Successful public appeal helps Wildlife Trust create the first nature reserve to span the River Thames

Successful public appeal helps Wildlife Trust create the first nature reserve to span the River Thames

Aerial view of Duxford Old River and Chimney Meadows by Phill Pentecost AVP

The Berks, Bucks & Oxon Wildlife Trust announces the creation of the first nature reserve on both sides of the River Thames, thanks to the wonderful generosity of all the people who donated to the Duxford Old River Appeal and a National Lottery grant of £86,500 from the Heritage Lottery Fund (HLF).

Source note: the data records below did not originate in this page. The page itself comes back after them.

DFT results

We ran r2SCAN+rVV10 on MgCd3S4 in Pmn21 (temperature: 300) and found that its largest eigenvalue of κ_lat (r2SCAN, phonon BTE, T = 300 K) is 6.10 W/m·K, its isotope-pure κph at T = 300 K, averaged over directions (BTE, r2SCAN) is 5.96 W/m·K, its four-phonon scattering fraction for heat-carrying modes at 300 K from the Boltzmann transport equation with r2SCAN is 24.1 %, its thermal-conductivity-weighted median phonon mean free path at 300 K from r2SCAN BTE calculations is 111.2 nm, its r2SCAN-BTE κl ∥ a at 300 K is 5.79 W/m·K and its κph(300 K) parallel to b from the Peierls–Boltzmann equation at the r²SCAN level is 5.50 W/m·K.

When CaCN2 in R-3m is calculated with r²SCAN, the largest eigenvalue of κ_lat (r2SCAN, phonon BTE, T = 300 K) is 16.11 W/m·K.

We ran r²SCAN on defect chalcopyrite ZnGa2Te4 in I-4 (temperature: 300) and found that its largest eigenvalue of κ_lat (r2SCAN, phonon BTE, T = 300 K) is 6.22 W/m·K, its isotope-pure κph at T = 300 K, averaged over directions (BTE, r2SCAN) is 5.77 W/m·K, its four-phonon scattering fraction for heat-carrying modes at 300 K from the Boltzmann transport equation with r2SCAN is 8.0 %, its thermal-conductivity-weighted median phonon mean free path at 300 K from r2SCAN BTE calculations is 93.8 nm, its r2SCAN-BTE κl ∥ a at 300 K is 5.34 W/m·K and its κph(300 K) parallel to b from the Peierls–Boltzmann equation at the r²SCAN level is 5.34 W/m·K.

We ran r²SCAN on Al4GeO8 in C2/m and found that its largest eigenvalue of κ_lat (r2SCAN, phonon BTE, T = 300 K) is 41.28 W/m·K and its relative increase in r²SCAN κ_lat at T = 300 K on removing phonon-isotope scattering is 1.51 %.

When the magnesium titanium oxide Mg6TiO8 in Fm-3m is calculated with r²SCAN, the largest eigenvalue of κ_lat (r2SCAN, phonon BTE, T = 300 K) is 12.59 W/m·K.

When Ag2CdSiTe3Se in Cm is calculated with r2SCAN+rVV10, the largest eigenvalue of κ_lat (r2SCAN, phonon BTE, T = 300 K) is 0.61 W/m·K.

When inverse perovskite Ba3GeO in Pnma is calculated with r²SCAN, the largest eigenvalue of κ_lat (r2SCAN, phonon BTE, T = 300 K) is 1.15 W/m·K.

We ran r²SCAN on AgCuZnSiSe4 in I-4 and found that its largest eigenvalue of κ_lat (r2SCAN, phonon BTE, T = 300 K) is 1.64 W/m·K.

In July the Wildlife Trust launched a public appeal for £220,000 towards the cost of buying the farmland. Bids were also made to foundations and charitable trusts, resulting in several generous donations to the overall purchase price and the Trust’s exciting programme to enable more people to come and see wildlife on the nature reserve.

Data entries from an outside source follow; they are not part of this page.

DFT results

| compound | space group | system | functional | remark | result |
|---|---|---|---|---|---|
| orthopyroxene magnesium metagermanate | - | antimony on the germanium site (Sb(Ge)) | r2SCAN, against HSE06's band edges | - | donor ionisation energy (EC − ED) 1.87 eV; acceptor level above the VBM 3.58 eV; distance of the deepest charge transition level from the closer band edge 1.87 eV |
| monoclinic TaAgCa2O6 | P2_1/m, #11 | zinc on the silver site (Zn(Ag)) | r2SCAN, against HSE06's band edges | - | donor ionisation energy (EC − ED) 0.74 eV; acceptor level above the VBM 1.07 eV; distance of the deepest charge transition level from the closer band edge 0.74 eV |
| orthorhombic bismuth tantalate | Pnna, #52 | lithium interstitial (Li(i)) | r2SCAN, against HSE06's band edges | - | donor ionisation energy (EC − ED) 0.61 eV; acceptor level above the VBM 3.84 eV; distance of the deepest charge transition level from the closer band edge 0.61 eV |
| scheelite-type erbium orthovanadate | - | interstitial oxygen (O(i)) | r2SCAN, against HSE06's band edges | 4f levels left out | donor ionisation energy (EC − ED) 3.16 eV; acceptor level above the VBM 2.71 eV; distance of the deepest charge transition level from the closer band edge 1.56 eV |
| tetragonal Sn2BeMgP4 | I-4, #82 | hydrogen interstitial (H(i)) | r2SCAN, against HSE06's band edges | - | donor ionisation energy (EC − ED) 0.57 eV; distance of the deepest charge transition level from the closer band edge 0.57 eV; acceptor level above the VBM 1.30 eV; E_f(H_i⁺, EF = E_VBM) 0.56 eV |
| Hg2CdTe2S | Cmc21 | interstitial Na | a hydrogen-like model (on r2SCAN+rVV10's band mass) | a hydrogen-like estimate | donor ionisation energy (EC − ED) 0.00 eV; distance of the deepest charge transition level from the closer band edge 0.00 eV |
| orthorhombic bismuth metasilicate | Cmc2_1, #36 | strontium on the bismuth site (Sr(Bi)) | r2SCAN, against HSE06's band edges | - | donor ionisation energy (EC − ED) 3.30 eV; acceptor level above the VBM 0.72 eV; distance of the deepest charge transition level from the closer band edge 0.72 eV |
| beta-gallium(II) sulfide | P6_3/mmc, #194 | iron interstitial (Fe(i)) | r2SCAN+rVV10, against HSE06's band edges | - | donor ionisation energy (EC − ED) 0.78 eV; acceptor level above the VBM 1.62 eV; distance of the deepest charge transition level from the closer band edge 0.89 eV |
| monoclinic tritin tetroxide | P2_1/c, #14 | magnesium interstitial (Mg(i)) | r2SCAN+rVV10, against HSE06's band edges | - | donor ionisation energy (EC − ED) 0.51 eV; distance of the deepest charge transition level from the closer band edge 0.51 eV |
| β-cadmium diphosphide | - | manganese on the phosphorus site (Mn(P)) | r2SCAN, against HSE06's band edges | - | donor ionisation energy (EC − ED) 1.62 eV; acceptor level above the VBM 1.40 eV; distance of the deepest charge transition level from the closer band edge 0.74 eV; defect PL peak position 1.20 eV; classical carrier capture barrier ΔEb 1.71 eV |
| X2-Y2SiO5 | C2/c | interstitial P | r2SCAN, against HSE06's band edges | - | donor ionisation energy (EC − ED) 2.41 eV; acceptor level above the VBM 4.10 eV; distance of the deepest charge transition level from the closer band edge 3.16 eV |
| orthorhombic zinc orthotitanate | Imma, #74 | copper interstitial (Cu(i)) | r2SCAN, against HSE06's band edges | - | donor ionisation energy (EC − ED) 0.37 eV; distance of the deepest charge transition level from the closer band edge 1.09 eV |
| rhombohedral NbTaLi2O6 | R3, #146 | zirconium on the tantalum site (Zr(Ta)) | r2SCAN, against HSE06's band edges | - | donor ionisation energy (EC − ED) 4.08 eV; acceptor level above the VBM 1.02 eV; distance of the deepest charge transition level from the closer band edge 1.02 eV; defect PL peak position 2.76 eV; classical carrier capture barrier ΔEb 1.41 eV |
| tetragonal Bi3O2Se3 | I4/mmm, #139 | cobalt interstitial (Co(i)) | a hydrogen-like model (on r2SCAN+rVV10's band mass) | a hydrogen-like estimate | donor ionisation energy (EC − ED) 0.00 eV |
| CoSbS | P213 | interstitial Ag | a hydrogen-like model (on r2SCAN's band mass) | a hydrogen-like estimate | donor ionisation energy (EC − ED) 0.06 eV |
| monoclinic CdAg2SiTeSe3 | Cm, #8 | gallium interstitial (Ga(i)) | a hydrogen-like model (on r2SCAN+rVV10's band mass) | a hydrogen-like estimate | donor ionisation energy (EC − ED) 0.02 eV |
| tetragonal AgBS2 | I-42d, #122 | antimony on the sulfur site (Sb(S)) | r2SCAN, against HSE06's band edges | - | donor ionisation energy (EC − ED) 2.29 eV; acceptor level above the VBM 1.62 eV; distance of the deepest charge transition level from the closer band edge 1.39 eV |
| triclinic LAMOX | P1, #1 | chlorine interstitial (Cl(i)) | r2SCAN, against HSE06's band edges | - | donor ionisation energy (EC − ED) 2.50 eV; acceptor level above the VBM 1.65 eV; distance of the deepest charge transition level from the closer band edge 1.65 eV |
| Lu3Ga5O12 garnet | - | gold interstitial (Au(i)) | a hydrogen-like model (on r2SCAN's band mass) | a hydrogen-like estimate | donor ionisation energy (EC − ED) 0.03 eV |
| monoclinic ZnCu2GeTeS3 | Cm, #8 | zirconium on the copper site (Zr(Cu)) | r2SCAN, against HSE06's band edges | - | donor ionisation energy (EC − ED) 0.55 eV; acceptor level above the VBM 0.58 eV; distance of the deepest charge transition level from the closer band edge 0.55 eV; defect PL peak position 0.14 eV; classical carrier capture barrier ΔEb 0.01 eV |
| monoclinic Ti3HfO8 | P2/c, #13 | chromium on the titanium site (Cr(Ti)) | r2SCAN, against HSE06's band edges | - | donor ionisation energy (EC − ED) 2.82 eV; acceptor level above the VBM 2.04 eV; distance of the deepest charge transition level from the closer band edge 2.04 eV |
| beta′-MoO3 | P21/c | As on Mo's site | r2SCAN, against HSE06's band edges | - | donor ionisation energy (EC − ED) 1.33 eV; acceptor level above the VBM 1.50 eV; distance of the deepest charge transition level from the closer band edge 1.33 eV |
| tetragonal ZnMgSi2As4 | I-4, #82 | ruthenium on the silicon site (Ru(Si)) | r2SCAN, against HSE06's band edges | - | donor ionisation energy (EC − ED) 1.53 eV; acceptor level above the VBM 1.37 eV; distance of the deepest charge transition level from the closer band edge 0.44 eV |
| MgHgZn2S4 | I-42m | interstitial Li | r2SCAN, against HSE06's band edges | - | donor ionisation energy (EC − ED) 0.05 eV; distance of the deepest charge transition level from the closer band edge 0.05 eV |
| Ca6HfO8 | Fm-3m | interstitial Sr | r2SCAN, against HSE06's band edges | - | donor ionisation energy (EC − ED) 0.04 eV; distance of the deepest charge transition level from the closer band edge 0.24 eV |
| MgHg3Se4 | P-43m | interstitial Au | a hydrogen-like model (on r2SCAN+rVV10's band mass) | a hydrogen-like estimate | donor ionisation energy (EC − ED) 0.00 eV; distance of the deepest charge transition level from the closer band edge 0.00 eV |
| monoclinic Al3ScN4 | Cm, #8 | sulfur interstitial (S(i)) | r2SCAN, against HSE06's band edges | - | donor ionisation energy (EC − ED) 3.50 eV; acceptor level above the VBM 4.31 eV; distance of the deepest charge transition level from the closer band edge 1.52 eV |
| sillenite Bi12GeO20 | - | nickel interstitial (Ni(i)) | r2SCAN, against HSE06's band edges | - | donor ionisation energy (EC − ED) 1.09 eV; distance of the deepest charge transition level from the closer band edge 1.36 eV; acceptor level above the VBM 3.24 eV |
| rhombohedral SnLa3O6 | R-3, #148 | lanthanum monovacancy (V(La)) | r2SCAN, against HSE06's band edges | - | donor ionisation energy (EC − ED) 1.73 eV; acceptor level above the VBM 1.58 eV; distance of the deepest charge transition level from the closer band edge 1.58 eV |
| Lu3AlO6 | R-3 | interstitial Na | r2SCAN, against HSE06's band edges | - | donor ionisation energy (EC − ED) 0.55 eV; distance of the deepest charge transition level from the closer band edge 0.55 eV |
| cubic SrTiO3 | Pm-3m | interstitial F | r2SCAN, against HSE06's band edges | - | donor ionisation energy (EC − ED) 1.42 eV; acceptor level above the VBM 1.92 eV; distance of the deepest charge transition level from the closer band edge 1.42 eV |
| rhombohedral Ga2Zn2O5 | R3m, #160 | chlorine interstitial (Cl(i)) | r2SCAN, against HSE06's band edges | - | donor ionisation energy (EC − ED) 0.87 eV; distance of the deepest charge transition level from the closer band edge 0.87 eV; acceptor level above the VBM 2.13 eV |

Estelle Bailey, Chief Executive of the Wildlife Trust said: “I’ve been astounded by the response to our public appeal, and I’m delighted that so many people share our vision to create one of the largest nature reserves in Oxfordshire.

“Duxford Old River is 113 acres of farmland on the south side of the River Thames opposite our Chimney Meadows nature reserve. Creating a new nature reserve on both sides of the river is an exciting project, and will create an important haven for the wildlife of the Upper Thames such as otters, curlew and dragonflies. The farmland at Duxford Old River is a vast blank canvas with so much potential for wildlife. We’ll let Mother Nature take the lead, with just a little bit of help from us to get things going.”

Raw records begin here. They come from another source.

gas-phase protolysis Cu(Me-amd) + N2H4 → Cu(NH2NH) + HMe-amd, HMe-amd: N,N'-dimethylacetamidine, Me-amd: N,N'-dimethylacetamidinate / transition-state theory with Eckart tunneling on ωB97M-V//ωB97X-D3(BJ) (remark: this method missed its lab check on rates; in ωB97M-V at 300 °C it's limited by the products' separation, so only an upper bound; overstated, as the saddle lies below the reactants; the pair may be trapped as a complex) / log10 of the reaction probability per collision (100 °C, high-pressure limit): -9.0 / log10 of the reaction probability per collision (200 °C, high-pressure limit): -6.8 / log10 of the reaction probability per collision (300 °C, high-pressure limit): -5.4 / log10 of the reaction probability per collision (400 °C, high-pressure limit): -4.4
gas-phase reaction HfCl4 + Si(OSiH3)3 → HfCl3 + SiCl(OSiH3)3, second reactant: a molecular model of an E′ centre, which is a threefold Si with an unpaired electron; surface modeled: silica / transition-state theory with Eckart tunneling on ωB97M-V//ωB97X-D3(BJ) (remark: not checked against measurements; another of the model's groups binds in the highest saddle, which may lie too low; overstated, as the saddle lies below the reactants; strong spin-orbit coupling is left out) / log10 of the reaction probability per collision (100 °C, high-pressure limit): -4.3 / log10 of the reaction probability per collision (200 °C, high-pressure limit): -4.9 / log10 of the reaction probability per collision (300 °C, high-pressure limit): -5.2 / log10 of the reaction probability per collision (400 °C, high-pressure limit): -5.3
bare W(110), reaction Mo(C6H6)2 → C12H11Mo* + H* (by C-H scission) at a full inhibitor layer of (dimethylamino)trimethylsilane (bound by SiMe3(NMe2) → SiC5H14N* + ½ H2; 2.0 per nm²), less one molecule per cell,, 1.48 nm² cell, gas at 10 Pa / transition-state theory on r²SCAN+rVV10 (remark: not checked against measurements; a structure isn't fully relaxed; with estimated vibrations) / log10 of the reaction probability per collision (250 °C): 0.0
gas-phase reaction HfCl4 + cyclo[OSiH2OSiH2OSiH2OSiH2] → Hf(OSiH2OSiH2OSiH2OSiH2Cl)Cl3, second reactant: a molecular model of a siloxane ring of four Si; surface modeled: silica / transition-state theory with Eckart tunneling on ωB97M-V//ωB97X-D3(BJ) (remark: not checked against measurements; another of the model's groups binds in the highest saddle, which may lie too low) / log10 of the reaction probability per collision (100 °C, high-pressure limit): -9.9 / log10 of the reaction probability per collision (200 °C, high-pressure limit): -9.1 / log10 of the reaction probability per collision (300 °C, high-pressure limit): -8.5 / log10 of the reaction probability per collision (400 °C, high-pressure limit): -8.1
Mo native oxide, modeled as a-MoO3 with 4.1 OH/nm², reaction O-H* + Mo(NtBu)2(NMe2)2 → O-Mo(NtBu)2(NMe2)* + HNMe2 (Mo(NtBu)2(NMe2)2 = bis(tert-butylimido)bis(dimethylamido)molybdenum), in-plane cell area 1.46 nm², pressure of the gas 10 Pa / transition-state theory on HSE06-D3(BJ)//r²SCAN+rVV10 (remark: r2SCAN+rVV10 missed its lab check on sticking probabilities; an upper limit; no saddle was found; one patch of a glass that a learned potential made) / log10 of the reaction probability per collision (250 °C): 0.0
gas-phase reaction Hf(CH3)2Cp2 + Si(OH)(OSiH3)3 → Hf(CH3)Cp2(OH) + Si(CH3)(OSiH3)3, second reactant: a molecular model of a lone silanol; surface modeled: silica / transition-state theory with Eckart tunneling on ωB97M-V//ωB97X-D3(BJ) (remark: not checked against measurements) / log10 of the reaction probability per collision (100 °C, high-pressure limit): -17.3 / log10 of the reaction probability per collision (200 °C, high-pressure limit): -15.7 / log10 of the reaction probability per collision (300 °C, high-pressure limit): -14.7 / log10 of the reaction probability per collision (400 °C, high-pressure limit): -13.9
hydroxylated monoclinic ZrO2(-111), with 4.5 bridging OH per nm², reaction Mo(C6H6)2 → Mo(C6H6)* + C6H6, 1.33 nm² cell, gas at 10 Pa / transition-state theory on HSE06-D3(BJ)//r²SCAN+rVV10 (remark: r2SCAN+rVV10 missed its lab check on sticking probabilities; a lower path may exist; a structure isn't fully relaxed; from a constrained structure, not a true saddle; with estimated vibrations) / log10 of the reaction probability per collision (250 °C): -16.5
formation of Si(CH3)3 and H2 from SiH(CH3)3 and a free H atom via gas-phase abstraction / transition-state theory with Eckart tunneling on ωB97M-V//ωB97X-D3(BJ) (remark: a lower saddle may exist) / log10 of the reaction probability per collision (100 °C, high-pressure limit): -3.5 / log10 of the reaction probability per collision (200 °C, high-pressure limit): -3.1 / log10 of the reaction probability per collision (300 °C, high-pressure limit): -2.9 / log10 of the reaction probability per collision (400 °C, high-pressure limit): -2.7
the gas-phase silylation Cu(P(CH3)3)(acac) + SiH4 → Cu(P(CH3)3)(SiH3) + Hacac, Hacac: acetylacetone (enol), acac: acetylacetonate / transition-state theory with Eckart tunneling on ωB97M-V//ωB97X-D3(BJ) (remark: not checked against measurements) / log10 of the reaction probability per collision (100 °C, high-pressure limit): -20.1 / log10 of the reaction probability per collision (200 °C, high-pressure limit): -16.8 / log10 of the reaction probability per collision (300 °C, high-pressure limit): -14.6 / log10 of the reaction probability per collision (400 °C, high-pressure limit): -13.1
TiCl4 + SiH3N(CH3)2 → Ti(N(CH3)2)Cl3 + SiH3Cl (ligand exchange, gas phase) / transition-state theory with Eckart tunneling on ωB97M-V//ωB97X-D3(BJ) (remark: not checked against measurements) / log10 of the reaction probability per collision (100 °C, high-pressure limit): -11.3 / log10 of the reaction probability per collision (200 °C, high-pressure limit): -10.3 / log10 of the reaction probability per collision (300 °C, high-pressure limit): -9.6 / log10 of the reaction probability per collision (400 °C, high-pressure limit): -9.0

Estelle Bailey added: “We are especially thrilled to have received support from the Heritage Lottery Fund, thanks to money raised by the National Lottery players.

“We have also received grants from Viridor Credits Environmental Company, The Banister Charitable Trust, The Schroder Foundation, Trust for Oxfordshire’s Environment (TOE2) and Grundon Waste Management Ltd, and many other generous charitable trusts and private individuals. Now we can get onto the land and start planning for our work this winter and spring.”

In due course the Wildlife Trust aims to allow the River Thames to flood onto the land and hold water in ponds and pools, providing much-needed and undisturbed habitats for curlew and lapwing to breed, and large flocks of birds such as snipe and teal to overwinter here. New backwaters and a fish passage will give safe havens for fish to spawn and insects to thrive, providing more food for bats and birds.